I've tried to make Macaroons many times in my life. I've tried to make Macaroons as though they were heir to my kingdom. The last hope for a dying bloodline.
Some recipes require whole eggs, others (like the chosen one below) only whites. Some have you beat the sugar into the eggs to form a meringue before adding the coconut, others have you mix everything together at once, like a middle school dance and SURGE. They might call for dessicated coconut, finely shredded, flaked, torn with the claws of endangered species housed in a sanctuary in a high-humidity climate. Sweetened condensed milk, or maybe original-formula Cetaphil facial wash. Flour, potato flour, sand.
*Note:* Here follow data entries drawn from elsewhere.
A slab (C4H22I2O56Si30), relaxed in r2SCAN+rVV10 with the first 34 atoms held:
114
Lattice="12.0481 0 0 -0.1842 12.0409 0 0 0 30" pbc="T T F"
H 6.495 8.504 6
H 1.397 2.37 6.221
H 5.891 4.253 6.189
H 11.44 11.547 6.236
O 0.269 11.59 6.618
O 0.771 2.226 6.933
O 8.161 3.645 7.092
H 10.634 4.226 7.212
Si 6.606 3.958 7.436
Si 6.571 8.685 7.449
Si 0.771 0.764 7.654
O 7.192 10.182 7.744
H 2.94 4.14 7.884
Si 9.444 3.98 8.027
O 5.941 2.668 8.148
O 7.549 7.546 8.092
O 5.076 8.57 8.086
O 2.237 0.405 8.21
O 6.488 5.182 8.481
O 9.145 0.083 8.704
O 11.695 0.874 8.784
O 9.067 5.368 8.81
O 3.884 10.753 8.875
O 9.703 2.679 8.951
Si 7.654 6.183 8.968
Si 7.948 10.878 9
Si 3.326 0.06 9.346
Si 10.2 1.178 9.301
Si 4.285 9.267 9.312
O 8.806 9.659 9.647
O 2.968 8.441 9.835
O 6.863 11.426 10.101
O 5.329 9.28 10.562
O 2.308 11.819 10.685
Si 3.013 4.298 9.331
O 3.004 5.892 9.475
O 4.473 1.165 9.665
Si 5.368 2.517 9.671
O 4.381 3.745 9.991
O 1.799 3.593 10.149
O 7.295 6.473 10.511
Si 2.847 7.025 10.587
O 6.539 2.639 10.808
O 10.331 1.089 10.903
Si 9.201 9.481 11.214
O 1.412 6.786 11.311
O 10.682 10.02 11.485
O 11.732 3.258 11.561
O 4.135 7.036 11.587
Si 1.303 3.313 11.667
O 9.011 7.968 11.719
Si 7.096 11.472 11.714
Si 10.474 2.323 11.942
O 9.05 3.152 11.887
Si 7.66 7.098 11.948
Si 4.963 8.408 11.92
O 7.936 0.854 12.045
Si 7.58 2.418 12.037
Si 2.007 0.288 12.131
O 8.184 10.36 12.098
O 1.97 1.924 12.216
O 0.32 11.822 12.332
O 6.404 7.98 12.52
O 1.716 4.563 12.648
O 5.87 11.276 12.749
Si 1.178 6.11 12.777
Si 11.446 10.589 12.787
O 3.963 9.26 12.858
O 7.967 5.959 13.023
O 0.296 9.339 13.273
O 2.739 11.629 13.271
O 10.779 1.789 13.423
O 11.726 6.088 13.395
O 7.062 2.756 13.536
H 9.219 3.924 13.718
O 1.951 7.165 13.757
O 10.44 11.221 13.908
Si 3.355 10.283 13.962
Si 1.145 8.471 14.352
Si 5.971 11.255 14.416
Si 10.311 0.679 14.51
H 3.8 2.226 14.508
O 9.168 4.306 14.605
Si 8.495 5.795 14.557
H 7.039 9.121 14.75
H 8.28 10.366 14.705
O 8.753 0.977 14.782
O 6.206 0.739 14.939
Si 7.38 1.86 14.904
Si 11.276 6.495 14.949
O 9.695 6.86 14.885
O 2.267 9.501 14.886
O 4.54 10.705 14.946
H 1.453 2.866 14.952
C 7.278 10.139 15.059
O 0.063 7.855 15.383
Si 2.783 2.572 15.515
H 6.243 5.498 15.458
C 7.126 6.07 15.744
H 11.321 4.203 15.848
H 6.855 7.128 15.75
O 11.064 0.894 15.918
H 11.96 0.575 16.071
C 11.684 5.18 16.163
H 7.272 10.176 16.151
H 0.715 5.136 16.313
C 7.316 2.762 16.495
H 6.46 3.433 16.553
H 8.227 3.323 16.685
I 3.556 4.551 16.721
H 7.404 5.793 16.762
I 2.498 0.671 17.031
H 11.235 5.418 17.131
H 7.197 2.009 17.279

A slab (C4H22I2O56Si30), relaxed in r2SCAN+rVV10 with the first 34 atoms held:
114
Lattice="12.0481 0 0 -0.1842 12.0409 0 0 0 30" pbc="T T F"
H 6.495 8.504 6
H 1.397 2.37 6.221
H 5.891 4.253 6.189
H 11.44 11.547 6.236
O 0.269 11.59 6.618
O 0.771 2.226 6.933
O 8.161 3.645 7.092
H 10.634 4.226 7.212
Si 6.606 3.958 7.436
Si 6.571 8.685 7.449
Si 0.771 0.764 7.654
O 7.192 10.182 7.744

Every attempt ended with the same carnage - a puddle of crispy, sugar-pocked meringue goo and sad islands of coconut. What is this, I would think, scraping the mess off the sheet pan. Who just decided that this was a viable cookie recipe? Sometimes I'd eat one anyway. But most of the time, I would just let my blood pressure rise and stress-eat some carbohydrates.
NO MORE. NO LONGER, MY SON.
Add the wet and dry mixtures to the DIY velvet reupholstered fainting couch. Gently fold in the separated egg whites, and pipe two inches apart on a half-sheet pan, lined with gold leaf wallpaper. Bake at 350 until golden, and garnish with Flokati rug shavings.
And I'm just not that good. But to my delight and vibrating joy, the recipe is simple, small, quiet. What I love is that it requires only two whites (so you don't have fifty-four egg yolks hanging out for a month), no flour, and the adaptations I made were intuitive - meaning the recipe is forgiving and ends well even if you get lost.
But here is the secret: add more coconut than the initial recipe calls for. I added two firmly packed but heaping cups of coconut, and my changes are reflected below. Really tamp the stuff down, like you're insulating a house, and get all the coconut you can into each measure. Then add an extra Tablespoon. You'll have enough of the binder to get along, but what you're looking for is a lot of coconut suspended in a stiff shell of meringue. The cookies will hold together, stay compact and you'll pull tiny, sparkling domes kissed with tawny carmelization from the oven. These are not dense, eggy or moist. They're puffs of frost-kissed air, that melt on the tongue. I just grossed myself out. But forgive me, and this holiday season, make them, share them, eat them.
Adapted, just barely, from the late DOMINO magazine
2 egg whites, as close to room temperature as you can get them
½ cup granulated white sugar
¼ teaspoon fine salt
½ teaspoon vanilla extract
¼ teaspoon almond extract
2 FIRMLY packed cups of shredded, sweetened coconut + 1 Tablespoon more
Preheat your oven to 350F and line a half-sheet pan with parchment.
In a glass mixing bowl, begin whipping the egg whites and salt with a hand mixer (or stand, if you prefer) until foamy and just stiff. Add half of the sugar, and the almond and vanilla extracts. Continue mixing until glossy, firm peaks appear when you lift the beaters – you want this to resemble meringue.
Fold in the rest of the sugar and all of the coconut with a spatula, breaking up any lumps of coconut as you go – the goal is to coat each strand. With a small scoop or two spoons, form round balls, and drop on the pan. The original recipe promised 12, and it didn’t lie. But feel free to make yours smaller or larger, depending on your preferences.
Bake for exactly 14 minutes, checking after ten. You want them lightly golden. Remove from the oven, cool for 30 minutes and proceed to devour, dip in chocolate or store in an airtight container, between layers of parchment, until night comes.